Eastman Kodak Corp., the once-mighty photography company responsible for putting amateur photography in the hands of the average consumer, has been approved by a federal bankruptcy judge to emerge from their Chapter 11 proceedings, according to sources. The emergence marks a new chapter in the long and storied history of one of America’s signature companies.
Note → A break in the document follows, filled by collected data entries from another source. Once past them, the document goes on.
# Approximate values from a learned model

compound & symmetry & theory & surface formation energy [J m⁻²] \\
\hline
tetragonal Tm₄ZrN₅(001) surface & #87 & ML-r2SCAN & 1.36 \\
Neural-network predictions for possibly hypothetical materials (not calculations):

Calculations on KPd<sub>2</sub>H<sub>3</sub>As<sub>2</sub>O<sub>8</sub>F<sub>2</sub> (C2/m) with ML-r²SCAN yield a universal anisotropy factor A<sub>U</sub> of 1.92. With ML-r2SCAN+rVV10, we obtain for Tl<sub>2</sub>Ge<sub>2</sub>Te<sub>5</sub> (C2/c) a predicted change in band gap per unit volumetric strain of 3.85 eV.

compound, space group, theory, daylight through a 10 nm film [%]
Sr4AlGaPd8Rh6, Cm, ML-DFT-r2SCAN, 25.4
Ag₂ZrSnTe₄, P2/m, ML-r2SCAN+rVV10, 27.0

Compound & Space group & Case & Method & Barrier height for migration [eV] \\
\hline
hexagonal BaPt$_{9}$Ru$_{2}$ & P6/mmm & Ba diffusion via vacancies, path: the easiest & ML-r²SCAN on a learned potential's paths & 2.58 \\
wolframite-type nickel tungstate & - & O diffusion via vacancies, ion charge: -2, path: the easiest & ML-HSE06 on a learned potential's paths & 1.34 \\
trigonal Ca$_{5}$O$_{15}$Ta$_{4}$ & P-3m1 & O diffusion via vacancies, ion charge: -2, path: the easiest & ML-r²SCAN on a learned potential's paths & 0.92 \\
TiO2 & Pbca & O migration by the vacancy mechanism, charge: -2, path: the easiest & ML-r²SCAN on a learned potential's paths & 1.04 \\
BaScO(BO3) & Pnma & Ba migration by the interstitial mechanism, charge: 2, path: the easiest & ML-HSE06 on a learned potential's paths & 0.48 \\
cubic HNi$_{2}$Pt$_{2}$ & Fd-3m & Pt$_{\mathrm{i}}$ diffusion, path: the easiest & ML-r²SCAN on a learned potential's paths & 0.62 \\
Ba3InAl2O8 & C2/m & O migration by the vacancy mechanism, charge: -2, path: the easiest & ML-r²SCAN on a learned potential's paths & 0.82 \\
TlFePuO6 & C2/c & Tl migration by the interstitial mechanism, charge: 3, path: the easiest & ML-HSE06 on a learned potential's paths & 0.55 \\
orthorhombic CoFe & Pnma & Co$_{\mathrm{i}}$ diffusion, path: the easiest & ML-r²SCAN on a learned potential's paths & 0.28 \\
LaAsO3 & P21/m & As migration by the interstitial mechanism, charge: 3, path: the easiest & ML-r²SCAN on a learned potential's paths & 0.48 \\
tetragonal GaZn & P4/mmm & Zn$_{\mathrm{i}}$ diffusion, path: the easiest & ML-r²SCAN on a learned potential's paths & 0.01 \\
hexagonal P$_{3}$Sn$_{5}$ & P6$_{3}$/mcm & Sn diffusion via vacancies, path: the easiest & ML-r²SCAN on a learned potential's paths & 0.59 \\
Ba3HfZr2CO11 & P-1 & Ba migration by the interstitial mechanism, charge: 2, path: the easiest & ML-HSE06 on a learned potential's paths & 0.74 \\
Mg4CdHg2Sb4Te13 & Cc & Cd migration by the vacancy mechanism, charge: 2, path: the easiest & ML-HSE06 on a learned potential's paths & 1.18 \\
cubic Cd$_{7}$O$_{8}$Zn & F-43m & O$_{\mathrm{i}}$ diffusion, path: the easiest & ML-r²SCAN+rVV10 on a learned potential's paths & 1.19 \\
tetragonal Ba$_{7}$O$_{24}$Sn$_{8}$Sr & I4mm & Ba diffusion via vacancies, ion charge: 2, path: the easiest & ML-HSE06 on a learned potential's paths & 4.19 \\
Ba3Ni2O7 & I4/mmm & Ba migration by the vacancy mechanism, charge: 2, path: the easiest & ML-r²SCAN+U on a learned potential's paths & 2.04 \\
Rh3Ge2S2 & R-3m & S migration by the interstitial mechanism, path: the easiest & ML-r²SCAN on a learned potential's paths & 0.59 \\
cubic Zn$_{2}$TiO$_{4}$ (zinc orthotitanate) & Fd-3m & Zn diffusion via vacancies, ion charge: 2, path: the easiest & ML-r²SCAN+U on a learned potential's paths & 0.53 \\
rhombohedral GeIn$_{2}$MgO$_{6}$ & R3 & Mg diffusion via vacancies, ion charge: 2, path: the easiest & ML-r²SCAN on a learned potential's paths & 3.27 \\
KLiMo3O10 & Pnma & Li migration by the vacancy mechanism, charge: 1, path: the easiest & ML-r²SCAN on a learned potential's paths & 1.17 \\
trigonal O$_{6}$Pt$_{2}$Rh & P-3m1 & O diffusion via vacancies, path: the easiest & ML-r²SCAN on a learned potential's paths & 2.41 \\
rhombohedral Mg$_{2}$GeO$_{4}$ (magnesium orthogermanate) & R-3 & Mg diffusion via vacancies, ion charge: 2, path: the easiest & ML-HSE06 on a learned potential's paths & 0.81 \\
hexagonal Na$_{2}$O$_{2}$ (sodium peroxide) & P6$_{3}$/mmc & Na$_{\mathrm{i}}$ diffusion, ion charge: 1, path: the easiest & ML-r²SCAN on a learned potential's paths & 0.24 \\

Chapter 11 Results in Rebranding
As a result of the bankruptcy proceeding, which took the better part of a year and a half and cost the company many of its assets, Kodak will be rebranded as a digital imaging leader, with expected profits less than half of what they once were. It is almost strange to think of the iconic company being all but unaffiliated with cameras; after all, it was founded by photography pioneer George Eastman in 1880 as a commercial outlet for his hand-held camera. But the company was late to the digital camera revolution, resulting in plummeting profits and a Chapter 11 filing in January of 2012 with total debts on the books of nearly $7 billion.
According to a bankruptcy attorney close to the case, much of this debt was back pension owed to retired employees, which has been discharged in the filing, putting many former employees out of what was owed to them. The bankruptcy attorney says that Kodak did not want to have to put the burden on pensioners, but was stymied when it could not get the expected value for a series of patents they had tried to sell. Instead the patents became the subject of an intense legal battle with Apple Inc., and they sold for nearly $1.5 billion less than expected.
Kodak hopes to emerge from Chapter 11 with a new focus and a new energy, according to the bankruptcy attorney.